Simulation code development for T-H-M coupled processes and behaviors of sand - clay layered hydrate reservoirs during depressurization

Abstract

In this study, a thermo, hydro and also geomechanically coupled simulation code was developed to analyze the behaviors of hydrate reservoirs. Explicit Euler scheme- based finite volume method was used to construct the simulation code. The explicit (two-way) coupling scheme was utilized to couple geomechanics and flow – thermal problem. Two verification problems were tackled to secure the reliability of the developed code, proving that the code shows satisfying degree of conformity with analytical solutions and also good match with results from other numerical software or from actual laboratory experiments. Once verified, the code is used to perform a 50-day natural gas production simulation on a multi-layered, offshore hydrate reservoir.

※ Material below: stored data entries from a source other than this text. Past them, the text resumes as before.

MgHg₄Se₅ (space group I4̄, no. 82) by ML-r2SCAN+rVV10 -> predicted VBM–CBM gap 0.07 eV
Cs₃DyMgMoSe₇ (space group P1̄, no. 2) by ML-r2SCAN+rVV10 -> effective mass of holes 1.68 m₀
Co₂SrBr₆ (space group C2/m, no. 12) by ML-r2SCAN+U+rVV10 -> heat of formation -1.22 eV per atom
TiNi₇Hg₃ (space group P3̄, no. 147), (101̄0) surface by ML-DFT (PBEsol) -> surface energy σ 1.16 J m⁻²
Bi₂OSe₂ (space group C2/m, no. 12), (100) surface by ML-r2SCAN+D4 -> surface energy σ 0.19 J m⁻²
Cs₂Li₂P₂Se₆ (space group C2/m, no. 12) by ML-r2SCAN meta-GGA -> heat of formation -0.93 eV per atom
Os(0001)–1L PdSe₂ interface by ML-r2SCAN+rVV10 with HSE06 band edges (remark: this method failed a lab check) -> Schottky barrier height for electrons 1.10 eV
AlCrO₃ (space group R3̄, no. 148) by ML-r2SCAN+U (remark: without LO-TO splitting) -> ω_max(Γ) 726 cm-1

Approximate values from a learned model for real and hypothetical materials (not first-principles results):

crystal, space group, system, functional, result
monoclinic Ba₄NiV₁₀O₃₀, C2, -, ML-r²SCAN+U shifted to the HSE06 gap, lowest photon energy with direct absorption coefficient α_dir ≥ 10 μm⁻¹ 4.48 eV
P6₃/mmc Tc(0001) on top of I4/mmm Sr₄P₂O(001), -, -, ML-r²SCAN+rVV10, shortest distance across the interface 2.56 Å
monoclinic Ca₂P₂Se₆, P2₁/c, silicon substitutional on phosphorus (SiP), "ML-r²SCAN, against HSE06's band edges", energy separation between the deepest defect level and the nearest band edge 0.56 eV
trigonal K₂NaRhCl₆, P-3m1, -, ML-r²SCAN+rVV10 shifted to the HSE06 gap, νd 23.5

Compound	Method	Remark	W_sep [J/m²]
I-4m2 KGa3(112) on P42/nmc ZrO2(001)	ML-r²SCAN+rVV10	this method failed a lab check	0.7
bcc W(111) covered by hexagonal MoS2(0001), coincidence cell 3	ML-r²SCAN+rVV10	this method failed a lab check	1.7
cubic BeS(100) covered by orthorhombic PdSi(111)	ML-r²SCAN+rVV10	this method failed a lab check	1.1
rhombohedral BaTiO3(11-20) covered by MAX-phase Zr2InN(0001)	ML-r²SCAN+rVV10	this method failed a lab check	2.5
F-43m CdTe(110) on P42/n Hf3Ge(110)	ML-r²SCAN+rVV10	this method failed a lab check	2.1
pyroxene-type BiGaO3(001) covered by tetragonal PrOCl(001)	ML-r²SCAN+rVV10	this method failed a lab check	0.6
hexagonal WS2(0001) covered by cubic SrTe(100), coincidence cell 2	ML-r²SCAN+rVV10	this method failed a lab check	0.3
rhombohedral Al2O3(0001) covered by benitoite-type BaTiSi3O9(0001), coincidence cell 2	ML-r²SCAN+rVV10	this method failed a lab check	2.5
cubic SrF2(110) covered by tetragonal TaP(103), coincidence cell 2	ML-r²SCAN+rVV10	this method failed a lab check	0.6
Fd-3m CoAl2O4(100) on P21/c ZrO2(111)	ML-r²SCAN+rVV10	this method failed a lab check	2.7
orthorhombic ZrGeTe4(010) covered by rutile IrO2(110)	ML-r²SCAN+rVV10	this method failed a lab check	0.9
BaGa2O4(0001) [P6322] covered by cubic GeTe(110)	ML-r²SCAN+rVV10	this method failed a lab check	0.9
cubic GeTe(110) covered by marcasite-type OsSb2(010)	ML-r²SCAN+rVV10	this method failed a lab check	1.0
cubic AgBr(100) covered by hexagonal CdS(10-10)	ML-r²SCAN+rVV10	this method failed a lab check	0.6
orthorhombic TlI(010) covered by trigonal SnS2(0001), coincidence cell 3	ML-r²SCAN+rVV10	this method failed a lab check	0.2
cubic ScAuSn(110) covered by cubic PtSn2(110)	ML-r²SCAN+rVV10	this method failed a lab check	2.0
C2/m Ni3Sn4(001) on P63/mmc Ti(0001), fit 2	ML-r²SCAN+rVV10	this method failed a lab check	3.4
hexagonal Ru(0001) covered by cubic RbGeI3(110)	ML-r²SCAN+rVV10	this method failed a lab check	1.4
monoclinic NbAs2(10-1) covered by rhombohedral Y2C(0001)	ML-r²SCAN+rVV10	this method failed a lab check	2.8
hexagonal LaGa2(10-12) covered by δ-NbN(100)	ML-r²SCAN+rVV10	this method failed a lab check	1.7
P63/mmc Mg(0001) on Pnma Sr2Si(010), fit 3	ML-r²SCAN+rVV10	this method failed a lab check	1.0
Pnma Ni2Si(101) on Cmcm ZrSi2(021), fit 2	ML-r²SCAN+rVV10	this method failed a lab check	3.4
monoclinic BiVO4(110) covered by cubic CuI(110), coincidence cell 2	ML-r²SCAN+rVV10	this method failed a lab check	0.3
SiC(110) [F-43m] covered by orthorhombic SrGd2O4(001)	ML-r²SCAN+rVV10	this method failed a lab check	2.0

The major aim of this numerical study was to identify a multi-layered hydrate reservoir system’s unique geomechanical behaviors during depressurization-induced gas production. Important findings from the 50-day simulation are as follows: First, gas hydrate selectively and rapidly dissociates along the clay – sand layer interfaces. Second, the presence of the layer interfaces causes faster sediment consolidation (compaction) within the sediment near the layer interfaces. Third, zones of excessive shear develop along the layer interfaces. And lastly, fourth, a conjecture was made that there would be an “asymptotic” maximum shear induced by depressurization. Presumably, the asymptotic value might be proportional to the magnitude of depressurization. In addition, two hydrate reservoir models with different layering structure were compared in terms of their production and mechanical behaviors. The comparison revealed that, although a “densely” layered reservoir shows more favorable gas production behaviors, it also exhibits more intense geomechanical responses against depressurization. Noting that not only production behaviors but also geomechanical stability of hydrate reservoirs are predominantly affected by their sediment layering structure, it appears that accurate sediment profiling should be engaged in numerical hydrate reservoir simulations to reliably predict T-H-M responses of the hydrate reservoir.